▶ [What is needed] Please copy, exactly as they appear below, the lines from the one containing "0.567 states/eV per atom" through the one containing "C44 49.46 GPa".

----------------

Mg1 Nd1 Ni4 (F$\bar{4}$3m, No. 216) / DFT-r2SCAN / mean Bader effective charge Q$_{B}$ of Nd 1.24 e / mean Bader effective charge Q$_{B}$ of Mg 1.52 e / mean Bader effective charge Q$_{B}$ of Ni -0.69 e
Br5 Mo1 O1 Rb2 (I4mm, No. 107) / r2SCAN+U+rVV10 / mean Bader effective charge Q$_{B}$ of Rb 0.87 e / mean Bader effective charge Q$_{B}$ of Mo 2.08 e / mean Bader effective charge Q$_{B}$ of O -0.80 e / mean Bader effective charge Q$_{B}$ of Br -0.60 e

Calculated properties

Calculations on an inhibitor layer of methanesulfonic acid (bound by MeSO3H → CH3SO3* + ½ H2) on bare W(110) (1.48 nm² cell) with rev-vdW-DF2//r2SCAN+rVV10 (remark: r2SCAN+rVV10 missed its lab check on layers' densities and losses) yield a reaction energy per additional molecule on increasing the coverage from 0 to 0.7 nm⁻² of -2.42 eV, a reaction energy per additional molecule on increasing the coverage from 0.7 to 1.3 nm⁻² of -2.42 eV, a reaction energy per additional molecule on increasing the coverage from 1.3 to 2 nm⁻² of -2.31 eV, a reaction energy per additional molecule on increasing the coverage from 2 to 2.7 nm⁻² of -2.39 eV, a reaction energy per additional molecule on increasing the coverage from 2.7 to 3.4 nm⁻² of -2.55 eV and a reaction energy per additional molecule on increasing the coverage from 3.4 to 4 nm⁻² of -2.48 eV.
With optB88-vdW on rev-vdW-DF2 geometries, we obtain for an ordered monolayer of the carboxylic acid C7H6O2 (R-COOH → RCOO* + ½ H2, R = phenyl) on pristine Co(0001) (remark: not checked against measurements; a small difference, which magnifies errors) a differential reaction energy per molecule from 3.17 to 3.81 molecules/nm² (negative = favorable) of -2.1 eV and a differential reaction energy per molecule from 3.81 to 4.76 molecules/nm² (negative = favorable) of -2.2 eV.
Calculations on an inhibitor layer of pyrrole (bound by pyrrole + OH* → C4H4N* + H2O) on a-Al2O3 slab with 7.2 surface OH per nm² (simulation cell cross-section 1.11 nm²) with ωB97M-V//r2SCAN+rVV10 (remark: r2SCAN+rVV10 missed its lab check on layers' densities and losses; one patch of a glass that a learned potential made; sensitive to the site; the slab has a lower form; this layer may not form) yield a reaction energy per additional molecule on increasing the coverage from 0 to 0.9 nm⁻² of -0.01 eV, a reaction energy per additional molecule on increasing the coverage from 0.9 to 1.8 nm⁻² of 0.11 eV, a reaction energy per additional molecule on increasing the coverage from 1.8 to 2.7 nm⁻² of 0.21 eV and a reaction energy per additional molecule on increasing the coverage from 2.7 to 3.6 nm⁻² of 0.86 eV.
Calculations on an ordered monolayer of the sulfonic acid C4H10O3S (R-SO3H → RSO3* + ½ H2, R = butyl) on pristine Mo(110) with r2SCAN+rVV10 on rev-vdW-DF2 geometries (remark: not checked against measurements; a small difference, which magnifies errors) yield a differential reaction energy per molecule from 3.58 to 4.09 molecules/nm² (negative = favorable) of -3.3 eV and a differential reaction energy per molecule from 4.09 to 4.77 molecules/nm² (negative = favorable) of -3.1 eV.
Calculations on an inhibitor layer of butanal (bound by butanal + H* → C4H9O*) on Si(100)-(2×1):H with one H per dimer atom (simulation cell cross-section 1.18 nm²) with optB88-vdW//r2SCAN+rVV10 (remark: r2SCAN+rVV10 missed its lab check on layers' densities and losses; this layer may not form) yield a reaction energy per additional molecule on increasing the coverage from 5.1 to 5.9 nm⁻² of -1.75 eV and a reaction energy per additional molecule on increasing the coverage from 5.9 to 6.8 nm⁻² of -1.44 eV.
With BEEF-vdW on rev-vdW-DF2 geometries, we obtain for an ordered monolayer of the carboxylic acid C13H26O2 (R-COOH → RCOO* + ½ H2, R = dodecyl) on bare Cu(111) (remark: not checked against measurements; a small difference, which magnifies errors) a differential reaction energy per molecule from 3.64 to 4.55 molecules/nm² (negative = favorable) of -1.2 eV and a differential reaction energy per molecule from 4.55 to 5.21 molecules/nm² (negative = favorable) of -0.3 eV.
With BEEF-vdW on rev-vdW-DF2 geometries, we obtain for an ordered monolayer of the carboxylic acid C3H6O2 (R-COOH → RCOO* + H*, R = ethyl, H* on a surface anion) on bare monoclinic HfO2(001) (remark: not checked against measurements; a small difference, which magnifies errors; at one density or more, includes a rearrangement of the surface) a differential reaction energy per molecule from 2.53 to 3.79 molecules/nm² (negative = favorable) of -0.9 eV.
Calculations on an inhibitor layer of hexafluoroacetylacetone (enol) (bound by Hhfac + OH* → C5HO2F6* + H2O) on methyl-terminated amorphous SiO2 with residual OH (2.8 Si-CH3 and 1.4 OH per nm²), a model of SiOCH (simulation cell cross-section 1.45 nm²) with HSE06-D3(BJ)//r2SCAN+rVV10 (remark: r2SCAN+rVV10 missed its lab check on layers' densities and losses; another form might fill its gaps; one patch of a glass that a learned potential made; the slab may have a lower form; this layer may not form) yield a reaction energy per additional molecule on increasing the coverage from 0 to 0.7 nm⁻² of 0.13 eV and a reaction energy per additional molecule on increasing the coverage from 0.7 to 1.4 nm⁻² of 1.06 eV.
With BEEF-vdW on rev-vdW-DF2 geometries, we obtain for an ordered monolayer of the carboxylic acid C19H38O2 (R-COOH → RCOO* + H*, R = octadecyl, H* on a surface anion) on clean monoclinic WO3(001) (remark: not checked against measurements; a small difference, which magnifies errors; at one density or more, protons moved, so the layer isn't quite the equation's product) a differential reaction energy per molecule from 1.84 to 3.69 molecules/nm² (negative = favorable) of -2.2 eV.
With RPBE//r2SCAN+rVV10, we obtain for an inhibitor layer of diethyl disulfide (bound by Et2S2 → 2 C2H5S*) on bare Ru(0001) (1.57 nm² cell) (remark: r2SCAN+rVV10 missed its lab check on layers' densities and losses) a reaction energy per additional molecule on increasing the coverage from 0 to 0.6 nm⁻² of -3.38 eV, a reaction energy per additional molecule on increasing the coverage from 0.6 to 1.3 nm⁻² of -2.93 eV, a reaction energy per additional molecule on increasing the coverage from 1.3 to 1.9 nm⁻² of -2.52 eV, a reaction energy per additional molecule on increasing the coverage from 1.9 to 2.5 nm⁻² of -1.13 eV and a reaction energy per additional molecule on increasing the coverage from 2.5 to 3.2 nm⁻² of 0.85 eV.
Calculations on an inhibitor layer of butanal (bound by butanal + H* → C4H9O*) on β-phase Si3N4(0001) covered by 6.0 OH and 6.0 NH per nm² (simulation cell cross-section 1.50 nm²) with r2SCAN+rVV10 (remark: this method missed its lab check on layers' densities and losses; the slab has a lower form; this layer may not form) yield a reaction energy per additional molecule on increasing the coverage from 0 to 0.7 nm⁻² of -0.89 eV, a reaction energy per additional molecule on increasing the coverage from 0.7 to 1.3 nm⁻² of -0.91 eV, a reaction energy per additional molecule on increasing the coverage from 1.3 to 2 nm⁻² of -0.93 eV, a reaction energy per additional molecule on increasing the coverage from 2 to 2.7 nm⁻² of -0.73 eV, a reaction energy per additional molecule on increasing the coverage from 2.7 to 3.3 nm⁻² of -0.61 eV and a reaction energy per additional molecule on increasing the coverage from 3.3 to 4 nm⁻² of -0.57 eV.
With r2SCAN+rVV10 on rev-vdW-DF2 geometries, we obtain for an ordered monolayer of the alcohol C12H26O (R-OH → RO* + H*, R = dodecyl, H* on a surface anion) on adsorbate-free anatase TiO2(101) (remark: not checked against measurements; a small difference, which magnifies errors; at one density or more, protons moved, so the layer isn't quite the equation's product) a differential reaction energy per molecule from 2.58 to 3.45 molecules/nm² (negative = favorable) of -1.9 eV and a differential reaction energy per molecule from 3.45 to 5.17 molecules/nm² (negative = favorable) of -2.1 eV.
Calculations on an inhibitor layer of benzotriazole (bound by benzotriazole → C6H4N3* + ½ H2) on pristine (100) surface of TiN (simulation cell cross-section 1.78 nm²) with optB88-vdW//r2SCAN+rVV10 (remark: r2SCAN+rVV10 missed its lab check on layers' densities and losses; its electronic state is in doubt) yield a reaction energy per additional molecule on increasing the coverage from 0 to 0.6 nm⁻² of -2.05 eV, a reaction energy per additional molecule on increasing the coverage from 0.6 to 1.1 nm⁻² of -2.22 eV, a reaction energy per additional molecule on increasing the coverage from 1.1 to 1.7 nm⁻² of -2.18 eV, a reaction energy per additional molecule on increasing the coverage from 1.7 to 2.2 nm⁻² of -2.24 eV, a reaction energy per additional molecule on increasing the coverage from 2.2 to 2.8 nm⁻² of -2.35 eV and a reaction energy per additional molecule on increasing the coverage from 2.8 to 3.4 nm⁻² of -2.21 eV.
Calculations on an ordered monolayer of the carboxylic acid C5H10O2 (R-COOH → RCOO* + ½ H2, R = butyl) on pristine Au(111) with optB88-vdW on rev-vdW-DF2 geometries (remark: not checked against measurements; without the herringbone reconstruction; a small difference, which magnifies errors) yield a differential reaction energy per molecule from 3.92 to 4.58 molecules/nm² (negative = favorable) of -0.1 eV and a differential reaction energy per molecule from 4.58 to 5.49 molecules/nm² (negative = favorable) of -0.5 eV.
With HSE06-D3(BJ)//r2SCAN+rVV10, we obtain for an inhibitor layer of butanal (bound by butanal + H* → C4H9O*) on hydroxylated monoclinic ZrO2(-111) with 4.5 bridging OH nm⁻² (simulation cell cross-section 1.33 nm²) (remark: r2SCAN+rVV10 missed its lab check on layers' densities and losses) a reaction energy per additional molecule on increasing the coverage from 0 to 0.8 nm⁻² of -1.58 eV, a reaction energy per additional molecule on increasing the coverage from 0.8 to 1.5 nm⁻² of -1.63 eV, a reaction energy per additional molecule on increasing the coverage from 1.5 to 2.3 nm⁻² of -1.61 eV, a reaction energy per additional molecule on increasing the coverage from 2.3 to 3 nm⁻² of -1.47 eV and a reaction energy per additional molecule on increasing the coverage from 3 to 3.8 nm⁻² of -0.68 eV.
With optB88-vdW//r2SCAN+rVV10, we obtain for an inhibitor layer of butylphosphonic acid (bound by BuPO3H2 → PC4H10O3* + H*) on bare C54-TiSi2(001) (1.57 nm² cell) (remark: r2SCAN+rVV10 missed its lab check on layers' densities and losses; sensitive to the site; the slab has a lower form) a reaction energy per additional molecule on increasing the coverage from 3.8 to 4.5 nm⁻² of -1.34 eV.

First-principles data

compound	space group	case	experiment	functional	remark	result
Pb2ScBiO6	P4/mmm	at 3 GPa	-	PBE	-	lattice parameter a 4.169 Å; unit-cell parameter c 8.287 Å; theoretical density 8.810 g/cm³; nearest-neighbor distance averaged over all atoms 2.210 Å; minimum first-shell distance around Bi 2.062 Å; maximum distance from Bi to its first-shell neighbors 2.085 Å
BiSbSeTe2	R3m	+1.5% biaxial strain in the (0001) plane	-	GW (G₀W₀@PBEsol)	doubtful: the gap is so narrow that the bands may be crossed or inverted	computed VBM–CBM gap 0.0 eV
ordered In0.5Ga0.5N	Cm	+3% uniaxial strain along [001]	-	PBEsol	-	lattice parameter a 5.784 Å; b lattice parameter 10.01 Å; unit-cell parameter c 5.592 Å; theoretical density 6.543 g/cm³; nearest-neighbor distance averaged over all atoms 2.006 Å; minimum first-shell distance around N 1.932 Å
BaCaVO4	I4mm	-	-	PET-OMat-S (machine-learned potential)	without LO-TO splitting	highest-frequency Γ mode without LO–TO splitting 602 cm^-1
LiPt2	Fd-3m	-	-	PET-OMAD-S (machine-learned potential)	without LO-TO splitting	highest-frequency Γ mode without LO–TO splitting 283 cm^-1
GaAlP2	P-4m2	-1.5% uniaxial strain along [100]	-	CHGNet 0.3.0 (machine-learned potential)	-	average volume per atom 21 Å³ per atom
ordered W0.5Mo0.5SeTe	P-6m2	+2.25% uniaxial strain along [1-100], other dimensions held	-	rVV10	doubtful	hole effective mass (harmonic mean over directions) 1.021 m0
BiTiO3	R3m	-	-	PBEsol	-	electronic density of states near the Fermi level (within about 0.2 eV) 0.567 states/eV per atom
HfSiO4	P-42_1m	-	-	PBE	-	hole effective mass (harmonic mean over directions) 2.224 m0
ordered Sb2Se2.5S0.5	-	isolated sheet, -0.8% uniaxial strain in its plane, at right angles to a shortest lattice vector	-	PBEsol	-	valence band maximum below the vacuum level 5.7 eV
BAlN2	P3m1	-	-	HSE06	-	computed direct band gap 6.240 eV
β-PtTi	-	-	-	PBE	-	electronic density of states near the Fermi level (within about 0.2 eV) 1.466 states/eV per atom; ⟨v_F⟩ 3.786 10⁵ m/s; C11 153.1 GPa; C12 199.9 GPa; C44 49.46 GPa
alpha-NiS	-	started as P63/mmc	formation enthalpy = -92.8 kJ/mol (NiAs type, 298 K)	PBE	-	ΔE_f -0.3 eV/atom
ordered CoGe0.5Si0.5	P2_1/c	-	-	WC	-	average volume per atom 12 Å³ per atom
Pt5Ni3	Cmm2	-	-	LDA	doubtful: it includes the strain energy of another functional's geometry	ΔE_f 0.0 eV/atom
ordered In0.5Ga0.25Al0.25N	P3m1	+1.6% biaxial strain in the (0001) plane	-	GFN1-xTB (tight binding)	-	average volume per atom 15 Å³ per atom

DFT results

Sb substituting for Te (site 2 of 3) in Ga2TeSe (Cm) (1 in 9) was studied in r²SCAN+D3(BJ), where its calculated largest eigenvalue gap in the neighborhood of the Fermi level equals 0.770 eV and its calculated energy separation between the highest filled and lowest empty states equals 0.000 eV. As measured, GaTe0.5Se0.5 (alloy, monoclinic, C2/m) has a band gap of 1.8 eV (nanostructure, photoluminescence).
Within PBE+D3, a Cl_O center (site 2 of 3) in Mg3Zn2HgO6 (C2) (substitution level 1/18) is found to have a calculated largest eigenvalue gap in the neighborhood of the Fermi level of 0.945 eV and a calculated energy separation between the highest filled and lowest empty states of 0.000 eV.
Ga2AlP2As (P3m1) was studied in DFT (PBEsol), where its calculated largest eigenvalue gap in the neighborhood of the Fermi level equals 1.376 eV and its calculated energy separation between the highest filled and lowest empty states equals 1.376 eV.
Ba2LaSbO6 (R-3) was studied in DFT (PBE), where its calculated largest eigenvalue gap in the neighborhood of the Fermi level equals 3.849 eV and its calculated energy separation between the highest filled and lowest empty states equals 3.849 eV.
Within DFT (LDA), SnGa4Se7 (Pc) is found to have a calculated largest eigenvalue gap in the neighborhood of the Fermi level of 1.586 eV and a calculated energy separation between the highest filled and lowest empty states of 1.586 eV. As measured, it has a band gap of 2.55 eV (monoclinic, single crystal).
Within PBE0, SrFe2P4O14 (P-1) (remark: not the ground state) is found to have a calculated largest eigenvalue gap in the neighborhood of the Fermi level of 4.501 eV, a calculated energy separation between the highest filled and lowest empty states of 4.501 eV and a maximum site-projected spin moment of 4.104 μB.
Within r²SCANh, Sc4HfZrO10 (Pm) is found to have a calculated largest eigenvalue gap in the neighborhood of the Fermi level of 6.055 eV and a calculated energy separation between the highest filled and lowest empty states of 6.055 eV.
Within LAK, GeSi2N4 (Cc) is found to have a calculated largest eigenvalue gap in the neighborhood of the Fermi level of 4.458 eV and a calculated energy separation between the highest filled and lowest empty states of 4.458 eV.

----------------

▶ [Response]
BiTiO3	R3m	-	-	PBEsol	-	electronic density of states near the Fermi level (within about 0.2 eV) 0.567 states/eV per atom
HfSiO4	P-42_1m	-	-	PBE	-	hole effective mass (harmonic mean over directions) 2.224 m0
ordered Sb2Se2.5S0.5	-	isolated sheet, -0.8% uniaxial strain in its plane, at right angles to a shortest lattice vector	-	PBEsol	-	valence band maximum below the vacuum level 5.7 eV
BAlN2	P3m1	-	-	HSE06	-	computed direct band gap 6.240 eV
β-PtTi	-	-	-	PBE	-	electronic density of states near the Fermi level (within about 0.2 eV) 1.466 states/eV per atom; ⟨v_F⟩ 3.786 10⁵ m/s; C11 153.1 GPa; C12 199.9 GPa; C44 49.46 GPa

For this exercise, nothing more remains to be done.